* To do:
Nothing but the lines below between the line holding "- LiMgPtSn(110) slab" and the line holding "- Ga₂AlSb₃ in", inclusive, should appear in the answer, each set down exactly.

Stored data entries
____________

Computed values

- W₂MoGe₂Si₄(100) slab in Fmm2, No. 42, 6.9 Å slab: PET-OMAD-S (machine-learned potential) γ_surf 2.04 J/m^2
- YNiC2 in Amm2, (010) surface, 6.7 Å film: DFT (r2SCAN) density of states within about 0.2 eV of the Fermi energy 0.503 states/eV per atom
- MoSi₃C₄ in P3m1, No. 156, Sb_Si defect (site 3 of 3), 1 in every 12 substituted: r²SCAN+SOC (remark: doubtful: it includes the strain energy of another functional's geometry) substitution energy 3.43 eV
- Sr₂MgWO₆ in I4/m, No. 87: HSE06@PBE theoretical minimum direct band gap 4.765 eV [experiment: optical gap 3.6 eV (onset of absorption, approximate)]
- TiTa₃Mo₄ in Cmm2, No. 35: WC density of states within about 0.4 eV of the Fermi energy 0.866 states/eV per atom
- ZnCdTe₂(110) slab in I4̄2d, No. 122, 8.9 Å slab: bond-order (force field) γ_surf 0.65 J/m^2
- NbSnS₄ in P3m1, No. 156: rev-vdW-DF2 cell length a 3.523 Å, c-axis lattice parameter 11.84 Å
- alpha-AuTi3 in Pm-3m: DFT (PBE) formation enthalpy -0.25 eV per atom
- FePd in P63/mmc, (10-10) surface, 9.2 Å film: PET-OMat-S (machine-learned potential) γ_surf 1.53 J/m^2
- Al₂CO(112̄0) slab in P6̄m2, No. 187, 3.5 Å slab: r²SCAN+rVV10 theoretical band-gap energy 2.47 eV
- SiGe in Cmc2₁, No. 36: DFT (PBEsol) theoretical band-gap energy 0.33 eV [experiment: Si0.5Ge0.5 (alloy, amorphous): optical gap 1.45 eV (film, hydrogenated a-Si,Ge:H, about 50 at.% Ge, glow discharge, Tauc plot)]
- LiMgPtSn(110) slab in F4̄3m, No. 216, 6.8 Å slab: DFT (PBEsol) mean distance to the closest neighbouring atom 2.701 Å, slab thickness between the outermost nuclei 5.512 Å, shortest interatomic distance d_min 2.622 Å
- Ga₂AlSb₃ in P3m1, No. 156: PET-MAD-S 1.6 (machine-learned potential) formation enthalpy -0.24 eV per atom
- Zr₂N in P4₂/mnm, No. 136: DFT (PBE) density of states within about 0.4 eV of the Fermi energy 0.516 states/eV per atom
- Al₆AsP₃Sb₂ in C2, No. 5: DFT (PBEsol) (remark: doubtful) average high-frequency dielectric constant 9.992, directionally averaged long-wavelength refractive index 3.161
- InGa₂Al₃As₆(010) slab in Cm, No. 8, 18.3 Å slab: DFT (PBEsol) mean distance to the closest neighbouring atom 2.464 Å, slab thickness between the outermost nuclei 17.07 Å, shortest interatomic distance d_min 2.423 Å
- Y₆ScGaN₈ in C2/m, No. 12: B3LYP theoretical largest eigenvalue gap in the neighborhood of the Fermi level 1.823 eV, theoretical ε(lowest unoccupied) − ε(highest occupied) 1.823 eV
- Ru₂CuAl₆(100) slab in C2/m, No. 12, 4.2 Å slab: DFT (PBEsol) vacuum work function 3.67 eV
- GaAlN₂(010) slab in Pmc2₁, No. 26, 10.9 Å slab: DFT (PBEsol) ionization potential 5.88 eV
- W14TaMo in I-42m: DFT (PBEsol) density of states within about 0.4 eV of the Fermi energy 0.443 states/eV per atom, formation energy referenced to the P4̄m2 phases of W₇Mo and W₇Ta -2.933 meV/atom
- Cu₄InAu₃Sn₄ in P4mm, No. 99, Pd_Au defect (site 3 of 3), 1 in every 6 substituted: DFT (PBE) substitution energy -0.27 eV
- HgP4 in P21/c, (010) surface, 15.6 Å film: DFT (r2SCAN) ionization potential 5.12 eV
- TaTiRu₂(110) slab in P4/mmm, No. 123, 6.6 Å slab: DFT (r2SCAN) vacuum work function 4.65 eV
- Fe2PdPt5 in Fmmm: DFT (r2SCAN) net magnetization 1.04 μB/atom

____________

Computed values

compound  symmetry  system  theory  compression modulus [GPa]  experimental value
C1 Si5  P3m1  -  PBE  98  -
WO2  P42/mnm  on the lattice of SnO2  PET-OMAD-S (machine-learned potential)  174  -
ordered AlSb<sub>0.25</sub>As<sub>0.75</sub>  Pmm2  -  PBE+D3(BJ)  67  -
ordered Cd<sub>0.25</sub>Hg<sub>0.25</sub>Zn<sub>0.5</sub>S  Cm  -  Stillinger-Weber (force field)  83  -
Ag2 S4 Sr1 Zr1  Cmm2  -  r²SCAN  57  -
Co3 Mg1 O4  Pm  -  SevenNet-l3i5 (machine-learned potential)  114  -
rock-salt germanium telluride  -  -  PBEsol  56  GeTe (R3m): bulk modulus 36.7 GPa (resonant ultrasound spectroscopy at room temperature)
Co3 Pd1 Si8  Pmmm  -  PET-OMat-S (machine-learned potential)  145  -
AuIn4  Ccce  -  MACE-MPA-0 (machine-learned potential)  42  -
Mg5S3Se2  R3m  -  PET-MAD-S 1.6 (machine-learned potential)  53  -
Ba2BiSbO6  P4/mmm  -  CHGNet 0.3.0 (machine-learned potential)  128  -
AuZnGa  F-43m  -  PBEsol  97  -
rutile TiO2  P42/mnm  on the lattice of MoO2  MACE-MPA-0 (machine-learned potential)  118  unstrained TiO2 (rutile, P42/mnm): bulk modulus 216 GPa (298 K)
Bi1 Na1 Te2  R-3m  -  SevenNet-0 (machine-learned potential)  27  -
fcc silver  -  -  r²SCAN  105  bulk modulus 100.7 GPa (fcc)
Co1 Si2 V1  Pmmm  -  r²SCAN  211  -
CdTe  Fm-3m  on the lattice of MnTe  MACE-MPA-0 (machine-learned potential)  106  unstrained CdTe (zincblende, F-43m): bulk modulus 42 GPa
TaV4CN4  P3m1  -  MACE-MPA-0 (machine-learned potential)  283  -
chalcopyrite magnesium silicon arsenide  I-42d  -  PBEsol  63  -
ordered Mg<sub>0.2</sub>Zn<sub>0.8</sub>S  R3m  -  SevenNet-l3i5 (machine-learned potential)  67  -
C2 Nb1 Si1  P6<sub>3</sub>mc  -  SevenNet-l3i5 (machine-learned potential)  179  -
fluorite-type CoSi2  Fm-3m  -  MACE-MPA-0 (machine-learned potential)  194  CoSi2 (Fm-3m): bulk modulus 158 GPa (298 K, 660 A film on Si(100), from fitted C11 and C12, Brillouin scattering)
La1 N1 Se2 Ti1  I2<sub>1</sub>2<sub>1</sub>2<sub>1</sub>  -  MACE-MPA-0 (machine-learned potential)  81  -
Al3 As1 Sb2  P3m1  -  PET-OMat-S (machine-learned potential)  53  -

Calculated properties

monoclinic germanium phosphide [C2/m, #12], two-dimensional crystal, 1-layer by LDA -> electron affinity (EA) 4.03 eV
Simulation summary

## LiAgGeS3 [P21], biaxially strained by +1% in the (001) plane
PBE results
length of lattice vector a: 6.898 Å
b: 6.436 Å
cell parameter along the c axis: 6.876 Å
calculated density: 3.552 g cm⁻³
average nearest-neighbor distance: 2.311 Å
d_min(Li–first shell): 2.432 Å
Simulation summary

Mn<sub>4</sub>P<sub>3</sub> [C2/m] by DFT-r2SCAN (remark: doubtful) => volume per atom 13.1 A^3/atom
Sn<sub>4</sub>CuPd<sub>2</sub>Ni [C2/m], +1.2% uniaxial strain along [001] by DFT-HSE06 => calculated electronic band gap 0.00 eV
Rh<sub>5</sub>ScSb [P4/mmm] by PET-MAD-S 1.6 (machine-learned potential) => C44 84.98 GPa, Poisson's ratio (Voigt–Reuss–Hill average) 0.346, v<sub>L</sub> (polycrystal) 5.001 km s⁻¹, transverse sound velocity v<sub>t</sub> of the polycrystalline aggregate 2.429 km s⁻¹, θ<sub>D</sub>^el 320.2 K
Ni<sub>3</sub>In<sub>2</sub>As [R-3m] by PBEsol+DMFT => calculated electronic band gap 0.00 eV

____________

* Response to the exercise:
- LiMgPtSn(110) slab in F4̄3m, No. 216, 6.8 Å slab: DFT (PBEsol) mean distance to the closest neighbouring atom 2.701 Å, slab thickness between the outermost nuclei 5.512 Å, shortest interatomic distance d_min 2.622 Å
- Ga₂AlSb₃ in P3m1, No. 156: PET-MAD-S 1.6 (machine-learned potential) formation enthalpy -0.24 eV per atom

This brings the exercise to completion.